Which is what she has done, to great effect. She is perfectly imperfect. The ordinary girl thing works for her melancholic love songs – a universal theme to which the entire globe can relate. Her whole style seems so relaxed, so nonchalant. She can afford it to be. She has people covering her back.
Adele has built her very own A-Team – a formidable, mostly male, collection of world-class producers and managers, who keep her show on the road; a band of pipers paid to call her tune. Which is what you would expect given her position as the 21st Century’s best-selling recording artist. More surprising, perhaps, is that her core crew has been with her from the very beginning. Which tells you something about Adele’s story – it is largely about judgement not luck. She calls it right so often you’d have her pick your Lottery numbers.
There’s Carl Fysh at Purple PR (who also looks after Beyonce, one of Adele’s celebrity fans) managing her profile and avoiding the multiple elephant traps that are scattered across today’s complex media landscape.

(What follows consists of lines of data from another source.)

Calculated properties

[DFT (r2SCAN)] Cs2CrO3 [Cmcm, orthorhombic]: formation energy = -1.99 eV/atom
[DFT (r2SCAN)] Mg3AsP [P3m1]: magnetic moment = 0.00 μB/atom
[PBEsol+DMFT at 600 K with a fixed double counting, paramagnetic] Mn5B2P [I4/mcm], double counting: fixed, kelvin: 600: paramagnet's gap by DMFT = 0.0 eV, paramagnet's largest lasting local moment along one axis by DMFT = 1.5 μB, largest instantaneous local moment along one axis by DMFT = 2.36 μB
[r2SCAN+rVV10] AlSeI [Pmn21]: magnetic moment = 0.00 μB/atom
[G0W0 with the Bethe-Salpeter equation (from r2SCAN)] MgH(BH4) [I212121]: energy of the lowest direct exciton by G0W0 and the Bethe-Salpeter equation = 5.96 eV, theoretical binding energy of the exciton that the optical gap counts = 1.80 eV
[DFT-PBE] CaRh2Al2 [P-3m1, trigonal]: formation energy = -0.48 eV/atom
[r2SCAN+rVV10] Cs2HfBi2 [Ibam, orthorhombic]: volume = 47.7 Å³/atom
[DFT (r2SCAN)] BaLu2S4 [Cmcm, orthorhombic]: density = 5.92 g/cm³, cohesive energy = 5.61 eV/atom [experiment: BaLu2S4 (CaFe2O4 type, Pnma): density = 5.99 g/cm³ (X-ray density)]
[DFT (r2SCAN)] KGdO2 [R-3m, rhombohedral]: largest atomic moment = 6.86 μB, magnetisation = 0.00 T, lead of parallel spins over the best other order = -4 meV per magnetic atom
[DFT (r2SCAN)] Li2BeH4 [P2_1/c, monoclinic]: density = 0.69 g/cm³, energy above competing phases = 12 meV/atom, cohesive energy = 2.67 eV/atom
[r2SCAN+U] CaMoO3 [P2_1/c, monoclinic]: largest atomic moment = 1.10 μB, magnetisation = 0.00 T, lead of parallel spins over the best other order = -35 meV per magnetic atom
[DFT (r2SCAN)] TlSr2O3Br [P-6m2, hexagonal]: energy to give off O2 = 2.77 eV per molecule, mass that the first step gives off as O2 = 3.2 %
[DFT-PBE] Np2Rh10As7 [I4/mmm, tetragonal]: density = 10.48 g/cm³, energy above competing phases = 24 meV/atom, cohesive energy = 5.15 eV/atom, states at Fermi level = 0.65 per eV per atom
[r2SCAN+U] Co2(PO4)F [C2/m, monoclinic]: density = 3.80 g/cm³, energy above competing phases = 44 meV/atom
[DFT (r2SCAN)] chalcopyrite ZnSnAs2: magnetic moment = 0.00 μB/atom
[DFT-PBE] ReAlSi [I4mm, tetragonal]: volume = 13.7 Å³/atom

Simulation summary

Formula; Symmetry; System; Theory; Result
CaCu2Al2; I4/mmm, No. 139; copper 2p core state, reference: copper, in space group 225; DFT-r2SCAN; "binding energy below the Fermi energy 933.36 eV; core-level binding energy shift 0.66 eV; ΔBE (initial-state contribution) 0.74 eV; screening contribution to ΔEB -0.08 eV"
BaEr2NiO5; Immm; -; r2SCAN+U and HSE06; "optical dielectric constant 4.12; ionic contribution to the dielectric constant 16.3; n 2.03; refractive index anisotropy (Δn) 0.031; reflectance R (hν < Eg) 0.115; αe 14.6 Å³ per formula unit"
Li2BaMnV2O8; P-3, No. 147; temperature: 600 K; r2SCAN+U; "frequency at which the normalised accumulated lattice thermal conductivity reaches 50% 56 cm⁻¹; frequency at which the normalised accumulated lattice thermal conductivity reaches 90% 328 cm⁻¹"
SrCu3Mn4O12; Im-3, No. 204; temperature: 300 K; r2SCAN+U; "frequency at which the normalised accumulated lattice thermal conductivity for 100 nm crystallites reaches 50% 120 cm⁻¹; frequency at which the normalised accumulated lattice thermal conductivity for 100 nm crystallites reaches 90% 290 cm⁻¹"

And the aforementioned Richard Russell at XL, a creative collaborator who had the contacts and musical sensitivity to draft in the right talent to help her where and when she needed it, hiring producers of the calibre of Mark Ronson, Jim Abbiss, Brian Burton, and perhaps most notably, Rick Rubin, the celebrated, Svengali-like American co-founder of Def Jam Records. These were all good choices made by a savvy teenage Adele. But her best pick has to be Jonathan Dickins, her manager.